Atmospheric pressure plasma jets of fine-point doping for the selective emitter of solar cell

Summary form only given. The solar cell manufacturing comprises the diffusion process to form a P-N junction on the silicon wafer. The impurities of III or V group are used in the diffusion process. Those are diffused thermally into the silicon wafer. The low efficiency is caused by the resistance of the silicon wafer between electrodes. The resistance is reduced with the heavy molecular doping in solar-cells while the surface recombination between particles is increased. However, the light atom doping in the solar cell causes the reduction of the surface recombination but increasing the resistance. The SE(selective emitter)-doping is that the impurities lightly diffuse on the surface of silicon wafer except for the heavily doped region under the front electrode. The high doping region brings a low resistance of the wafer between the electrodes. As a result, the solar cell efficiency increases. Most of the equipments for solar cell process are high cost while the plasma jet doping equipments are expected to be a low cost. For the remaining the competition, the process of the solar cell must be a low cost and improves the performance.
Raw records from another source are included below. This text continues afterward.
Calculated properties

C substituting for O paired with Ta substituting for Hf (C_{O}–Ta_{Hf}) in m-HfO₂ (charge +2, at a 3-fold site of O, C1 symmetry, local vibrational mode: the only one, mainly a stretch of O-C) was studied in DFT-r2SCAN (remark: its lab check passed, but had no case like this), where its harmonic vibrational frequency shift on substituting ¹³C for the defect's ¹²C equals -23.7 cm⁻¹ and its change in harmonic vibrational frequency on ¹⁸O labelling of one ¹⁶O lying 1.45 Å from the C of the defect equals -12.3 cm⁻¹. Within RPBE on r2SCAN geometries, interstitial Ir in amorphous Mo₂C (largest-void insertion with ionic relaxation, mean of the per-site values) (remark: not checked against measurements; a learned potential made the glass) is found to have a formation energy in the Ir-rich limit (bulk Ir reference) of 0.81 eV. SiH₂* on Ni/Si-terminated NiSi(111) was studied in rev-vdW-DF2, where its shortest bond from adsorbate Si to surface Si equals 2.37 angstrom and its intramolecular Si–H bond length of the adsorbed species equals 1.50 angstrom. H_i in an amorphous-HfO₂ stack bounded by W(110) electrodes, with 6.2 more O atoms per nm² (7.9 Å from the outermost electrode plane at interface 1, in a-HfO₂, 8.8×10¹³ cm⁻²) was studied in LAK (remark: one site in one model; includes a wider rearrangement of the stack; only one void was searched; not checked against measurements), where its defect formation energy for electrons exchanged with the electrode Fermi level, with respect to H₂ molecules equals -0.36 eV. the F impurity at a coherent Ir(111)–Ru(0001) interface (0.77 nm² of interface per solute atom, supercell with 1:1 surface cells, rotation angle 0°, in-plane strains in Ru of 0.5% and 0.5%) was studied in RPBE (remark: the same calculation in r2SCAN missed its lab check; an idealized interface, with no sites tried inside the Ru; the conductor would break within itself first), where its free-surface minus interface segregation energy per solute atom (Rice-Wang, negative = embrittling), with the solute on the Ru fracture surface equals -4.57 eV. a Si dangling bond (backed by two N and one O) with added OH near the interface of Si4O5N2 on Si(001) (z = 1.9 Å into amorphous Si₄O₅N₂, with z = 0 at interface 1) was studied in HISS (remark: one site in one model; shallow levels aren't counted; a lower structure may be missing), where its stable charge q for E_V ≤ E_F ≤ E_C of Si equals 0.00 e. the reaction AlH(N(CH3)2)* → AlH* + N(CH3)2* on Al-terminated γ-TiAl(110) was studied in r2SCAN+rVV10//rev-vdW-DF2 (remark: the same calculation in rev-vdW-DF2 missed its lab check; the slab's lower magnetic state isn't used), where its activation energy from the adsorbed reactant equals 0.83 eV. Within DFT-HSE06, V_O with added F near the a-Al₂O₃/a-InGaZnO₄ interface (z = 2.5 Å into amorphous InGaZnO₄, with z = 0 at interface 2) (remark: one site in one model; a nearby site is lower; a lower state of another sort isn't counted; a lower structure may be missing; not checked against measurements) is found to have an energy required to remove the F atom to a free atom, with the Fermi level at the VBM of amorphous InGaZnO₄ of 2.65 eV and an E_bind of F (isolated-atom reference, positive = stable against loss of the atom), E_F at mid-gap of amorphous InGaZnO₄ of 3.96 eV. a single gas-phase pair of neutral Cd and W atoms (lowest-lying state found, measured from the free-atom dissociation limit) was studied in scalar-relativistic ωB97M-V (remark: not checked against measurements), where its interatomic potential energy U(r) at r = 0.4 Å equals 7928.9 eV, its interatomic potential energy U(r) at r = 0.45 Å equals 5470.0 eV, its interatomic potential energy U(r) at r = 0.5 Å equals 3875.5 eV, its interatomic potential energy U(r) at r = 0.6 Å equals 2100.7 eV, its interatomic potential energy U(r) at r = 0.7 Å equals 1203.5 eV and its interatomic potential energy U(r) at r = 0.8 Å equals 704.6 eV. the gas-phase dissociative ionization e⁻ + Mo(NtBu)2(NH2) → Mo(NtBu)(NH2)⁺ + NtBu + 2 e⁻ was studied in ωB97M-V//ωB97X-D3(BJ) (remark: not checked against measurements), where its thermochemical threshold at 0 K equals 11.23 eV. Within DFT-r2SCAN, an O atom (neighbours Ga at 1.81 Å (which has 4 O), In at 2.07 Å (5 O), In at 2.11 Å (5 O); 3.23 Å from the defect) at an O vacancy (charge +1; the missing O was bonded to 2 In and 1 Ga; nearest metals In at 1.9 Å, In at 2.0 Å, Ga at 2.6 Å, Ga at 2.7 Å and In at 3.5 Å) in amorphous InGaZnO4 (remark: a learned potential made the glass) is found to have a s-projected atomic spin population (PAW sphere) of 0.004 electrons and a n_p↑ − n_p↓ within the atomic PAW sphere of 0.054 electrons. Within B2GP-PLYP-D3(BJ)//ωB97X-D3(BJ), the gas-phase ion-pair formation e⁻ + TaO(OH)3 → TaO(OH)2⁺ + OH⁻ + e⁻ (remark: not checked against measurements) is found to have a thermochemical threshold at 0 K of 11.48 eV. Within r2SCAN+rVV10, a C atom (in C2H6N; bonded to 3 H and N; one of 2 alike) of reacted ZrCp(NMe2)3 (split into C9H17N2Zr (on Ir) and C2H6N (on Ir)) on clean (111) surface of iridium (0.98 nm⁻² coverage) (remark: other products may be lower) is found to have a C-H bond length (min) of 1.09 angstrom, a length of the longest carbon–hydrogen bond of 1.11 angstrom, a d(C–N) of 1.44 angstrom and a height h above the top non-H atom of the adsorbate-free slab of 2.9 angstrom. the BF/Rh(111) adsorption system was studied in optB88-vdW//rev-vdW-DF2 (remark: the same calculation in rev-vdW-DF2 missed its lab check), where its formation energy relative to BH₃(g), HF(g) and H₂(g) equals -3.12 eV. Within r2SCAN+rVV10, the band of the C-C stretch of CH bonded to two C and Hf (the higher in wavenumber of 2 such; 2 modes per cell) at the reacting site after the step O-Hf(C5H5)(NMe2)2* → O-HfH(C5H5)(NMe2)* + MeN=CH2 (earlier: HfCp(NMe2)3 binds at O-H and loses NMe2 as HNMe2) on (101) surface of α-cristobalite SiO₂ with 4.9 Q³ silanols/nm² (simulation cell of 1.6 nm²) (remark: such values missed their lab check in r2SCAN+rVV10; the product may have lower forms) is found to have a harmonic wave number of the lowest-energy mode in the band of 1388 cm⁻¹ and a maximum harmonic wavenumber among the band's modes of 1395 cm⁻¹. Within DD-PBE0, the V_O-2H complex in a-Ga₂O₃ (remark: a learned potential made the glass; not checked against measurements) is found to have a H₂ formation barrier standard deviation over sites (lowest single hop from two metal-bound H, defect charge 0) of 0.24 eV, a standard deviation over sites of the lowest single-hop migration barrier for H moving between metal atoms, charge state 0 of 0.34 eV and a SD across sites of the lowest single-hop E_a (2 M–H → M–H + OH, charge state 0) of 0.36 eV.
First-principles data

| Compound | Case | Functional | Remark | Result |
|---|---|---|---|---|
| amorphous Si₃N₄ with surface densities of 4.3 NH₂ and 4.3 NH per nm² | H2 adsorbed on a full inhibitor layer of benzotriazole (bound by benzotriazole + NH2* → C6H4N3* + NH3; 3.4 per nm²), 1.16 nm² cell | transition-state theory on HSE06-D3(BJ)//r2SCAN+rVV10 | r2SCAN+rVV10 missed its lab check on layers' densities and losses; one patch of a glass that a learned potential made; the slab has a lower form | Arrhenius activation energy for molecular desorption (250 °C) 0.05 eV; log10(k_des/s⁻¹) for molecular desorption at 150 °C 12.3; log10(k_des/s⁻¹) for molecular desorption at 250 °C 12.4; log10(k_des/s⁻¹) for molecular desorption at 350 °C 12.5; log10(k_des/s⁻¹) for molecular desorption at 450 °C 12.5 |
| bare tungsten(110) | AlCl3 adsorbed on a full inhibitor layer of (dimethylamino)trimethylsilane (bound by SiMe3(NMe2) → SiC5H14N* + ½ H2; 2.0 per nm²), less one molecule per cell,, 1.48 nm² cell | transition-state theory on r2SCAN+rVV10 | not checked against measurements; with estimated vibrations | Arrhenius activation energy for molecular desorption (250 °C) 3.02 eV; log10 of the pre-exponential for desorption of the adsorbed molecule without reaction, in s⁻¹, at 250 °C 16.7; log10(k_des/s⁻¹) for molecular desorption at 150 °C -19.3; log10(k_des/s⁻¹) for molecular desorption at 250 °C -12.4; log10(k_des/s⁻¹) for molecular desorption at 350 °C -7.7 |
| a-HfO₂ slab with 6.7 surface OH per nm² | H2O adsorbed on a full inhibitor layer of hexanethiol (bound by HexSH + OH* → C6H13S* + H2O; 4.2 per nm²), 1.19 nm² cell | transition-state theory on r2SCAN+rVV10 | this method missed its lab check on layers' densities and losses; one patch of a glass that a learned potential made | Arrhenius activation energy for molecular desorption (250 °C) 0.64 eV; log10 of the pre-exponential for desorption of the adsorbed molecule without reaction, in s⁻¹, at 250 °C 16.0; log10(k_des/s⁻¹) for molecular desorption at 150 °C 8.4; log10(k_des/s⁻¹) for molecular desorption at 250 °C 9.9; log10(k_des/s⁻¹) for molecular desorption at 350 °C 10.8; log10(k_des/s⁻¹) for molecular desorption at 450 °C 11.5 |
| a-SiO₂ slab with 4.1 surface OH per nm² | dichlorobis(cyclopentadienyl)hafnium adsorbed on a full inhibitor layer of bis(dimethylamino)dimethylsilane (bound by SiMe2(NMe2)2 + H* → SiC4H12N* + C2H7N; 2.1 per nm²), less one molecule per cell,, 1.45 nm² cell | transition-state theory on HSE06-D3(BJ)//r2SCAN+rVV10 | not checked against measurements; one patch of a glass that a learned potential made; the reference layer relaxed to a lower form; the slab has a lower form; with estimated vibrations | Arrhenius activation energy for molecular desorption (250 °C) 0.87 eV; log10(k_des/s⁻¹) for molecular desorption at 150 °C 7.2; log10(k_des/s⁻¹) for molecular desorption at 250 °C 9.2; log10(k_des/s⁻¹) for molecular desorption at 350 °C 10.6 |
| amorphous Al2O3 with 7.2 OH per nm² | MoO2Cl2 adsorbed on a full inhibitor layer of phenol (bound by phenol + OH* → C6H5O* + H2O; 3.6 per nm²), less one molecule per cell,, 1.11 nm² cell | transition-state theory on rev-vdW-DF2//r2SCAN+rVV10 | not checked against measurements; one patch of a glass that a learned potential made; the slab has a lower form; with estimated vibrations | Arrhenius activation energy for molecular desorption (400 °C) 1.02 eV; log10(k_des/s⁻¹) for molecular desorption at 250 °C 8.1; log10(k_des/s⁻¹) for molecular desorption at 400 °C 10.4; log10(k_des/s⁻¹) for molecular desorption at 550 °C 11.7 |
| bare ruthenium(0001) | RuO4 adsorbed on a full inhibitor layer of ethanol (bound by EtOH → C2H5O* + ½ H2; 5.7 per nm²), less one molecule per cell,, 1.57 nm² cell | transition-state theory on rev-vdW-DF2//r2SCAN+rVV10 | not checked against measurements; the adsorbed precursor is ionized, so this holds only at about one per cell; with estimated vibrations | Arrhenius activation energy for molecular desorption (250 °C) 0.83 eV; log10(k_des/s⁻¹) for molecular desorption at 150 °C 5.5; log10(k_des/s⁻¹) for molecular desorption at 250 °C 7.4; log10(k_des/s⁻¹) for molecular desorption at 350 °C 8.7 |
| bare TiN(100) slab | TiCl4 adsorbed on a full inhibitor layer of bis(dimethylamino)dimethylsilane (bound by SiMe2(NMe2)2 → SiC4H12N* + C2H6N*; 1.1 per nm²), less one molecule per cell,, 1.78 nm² cell | transition-state theory on optB88-vdW//r2SCAN+rVV10 | not checked against measurements; its electronic state is in doubt; with estimated vibrations | Arrhenius activation energy for molecular desorption (250 °C) 4.11 eV; log10(k_des/s⁻¹) for molecular desorption at 150 °C -30.8; log10(k_des/s⁻¹) for molecular desorption at 250 °C -21.4; log10(k_des/s⁻¹) for molecular desorption at 350 °C -15.1 |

The plasma jet devices are developed for the doping process by replacing the device of laser doping in the doping of selective-emitter. In this study, the basic characteristics of the plasma jets for doping process are investigated. The thermal characteristics about the plasma current are analyzed. Also the influence of adding wafer and coating dopant on the plasma jet discharge are analyzed with H₃PO₄ used for dopant. When the plasma jet is irradiated to the dopant layer on the wafer, the joule heat is created by plasma current. The dopant is diffused by thermal reaction on the doping layer of the wafer that is investigated by SIMS(secondary ion mass spectrometry). The multi-plasma jets device is prepared for increasing the production efficiency. The light doped wafer is coated by dopant is irradiated by multi-pl- sma jets. The doping depths of the irradiation region were dipper than other side. The doping depths were investigated by SIMS.